Tuesday, 12 June 2018

They See Themselves

"'It will be strange,' she said slowly, 'to see our young selves go by. I wish you could be with me then.'
"'Will the sight hurt you?'
"'No. I will give them our love, that pair, and be glad for what they have ahead of them.'"
-Poul Anderson, The Corridors Of Time (Frogmore, St Albans, Herts, 1975), CHAPTER TWENTY-ONE, p. 195.

"'Erissa,' he said to her. 'go. Endure. Know that in the end I'll call you back to me.'"
-Poul Anderson, The Dancer From Atlantis (London, 1977), CHAPTER NINETEEN, p. 166.

(Duncan, addressing young Erissa, has already met the older Erissa and the two Erissas have coexisted.) 

"Dim amidst swirling vapors, [Havig] glimpsed himself hurrying down to the waterfront, hooded against the damp, too frantic to notice himself."
-Poul Anderson, There Will Be Time (London, 1973), XII, p. 131.

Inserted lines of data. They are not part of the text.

Calculated properties

Within DFT (r2SCAN), monoclinic Sc₆As₅Te (C2/m, monoclinic) is found to have a bulk modulus of 88 GPa.
Within DFT (r2SCAN), cubic intermetallic YIn₇ (Fm3̄m, cubic) is found to have a bulk modulus of 50 GPa.
Within DFT (r2SCAN), rhombohedral Al₂Ti₅N₃ (aluminum titanium nitride) (R3̄m, rhombohedral) is found to have a bulk modulus of 182 GPa.
Within DFT (r2SCAN), orthorhombic intermetallic PtAg₃ (Pmmm, orthorhombic) is found to have a bulk modulus of 136 GPa.
perovskite-type Rh₃PrB was studied in DFT (r2SCAN), where its bulk modulus equals 182 GPa.
Within DFT (r2SCAN), tetragonal intermetallic Ti₄Re₃Ni (P4/mmm, tetragonal) is found to have a bulk modulus of 217 GPa.
Within DFT (r2SCAN), trigonal TiYSbO₆ (P312, trigonal) is found to have a bulk modulus of 162 GPa.
monoclinic Al₃Mg₂KSi₂O₁₀F₂ (C2, monoclinic) was studied in DFT (r2SCAN), where its bulk modulus equals 62 GPa.
tetragonal PbDy₂O₂ (lead dysprosium oxide) (I4/mmm, tetragonal) was studied in DFT (r2SCAN), where its bulk modulus equals 69 GPa.
Li5MgIn2 (R-3m) was studied in DFT (r2SCAN), where its bulk modulus equals 30 GPa.
Within DFT (r2SCAN), orthorhombic ThRh₅As₂ (thorium rhodium arsenide) (Immm, orthorhombic) is found to have a bulk modulus of 197 GPa.
Ho2CdTe4 (Fd-3m) was studied in DFT (r2SCAN), where its bulk modulus equals 45 GPa.
orthorhombic NiRh₂Te₂ (nickel rhodium telluride) (Ibam, orthorhombic) was studied in DFT (r2SCAN), where its bulk modulus equals 139 GPa.
trigonal Rb₃YB₂O₆ (P3̄m1, trigonal) was studied in r2SCAN+rVV10, where its bulk modulus equals 56 GPa.
triclinic LiTl₄F₅ (lithium thallium fluoride) (P1̄, triclinic) was studied in r2SCAN+rVV10, where its bulk modulus equals 17 GPa.
Within DFT (r2SCAN), Ti3Pt2Zn (P-3m1) is found to have a bulk modulus of 162 GPa.
cubic MgSc₂O₄ (magnesium scandium oxide) (Fd3̄m, cubic) was studied in r2SCAN+rVV10, where its bulk modulus equals 159 GPa.
Heusler MnPd₂Ge (Fm3̄m, cubic) was studied in DFT (r2SCAN), where its bulk modulus equals 149 GPa.
Within DFT-PBEsol, V3Cr2B6 (Cmmm) is found to have a bulk modulus of 305 GPa.
tetragonal CeTiGe (cerium titanium germanide) (I4/mmm, tetragonal) was studied in DFT (r2SCAN), where its bulk modulus equals 73 GPa.
tetragonal ordered Cd₀.₅Zn₀.₅Se (P4̄m2, tetragonal) was studied in DFT (r2SCAN), where its bulk modulus equals 58 GPa.
Within DFT-PBEsol, MnP-type RhAs is found to have a bulk modulus of 182 GPa.
Ho3Cu3Sb4 (I-43d) was studied in DFT (r2SCAN), where its bulk modulus equals 85 GPa.
Measurements on V3Ge (Pm-3n) find a bulk modulus of 168 GPa. Within DFT-PBEsol, A15-type V₃Ge is found to have a bulk modulus of 202 GPa.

First-principles data

compound	space group	functional	result
Ba2LaLuPd4P4	#12	r²SCAN	average distance from La to its 12 nearest neighbors 3.113 Å; average distance from Lu to its 12 nearest neighbors 3.063 Å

Later, Havig is trapped in a cell by a wire rope connecting a ring around his ankle to a staple on the wall. Seeing in the dark with a pencil flashlight, Leonce saws through the wire. She tells him to time jump ahead to sunrise to receive his breakfast, then to return to her, in order to make the Eyrie think that he has escaped later. Returning, he recognizes the moment by the beam of light, arrives to hear the end of his conversation with Leonce, then hears the air filling the vacuum after he has departed. Thus, he was in the room with them before he departed. Leonce, used to time travel all her life, accepts this.

1 comment:

Sean M. Brooks said...

Kaor, Paul!

Very mind numbing, these end runs around time! I recall how dazed Elissa was seeing or meeting her younger self.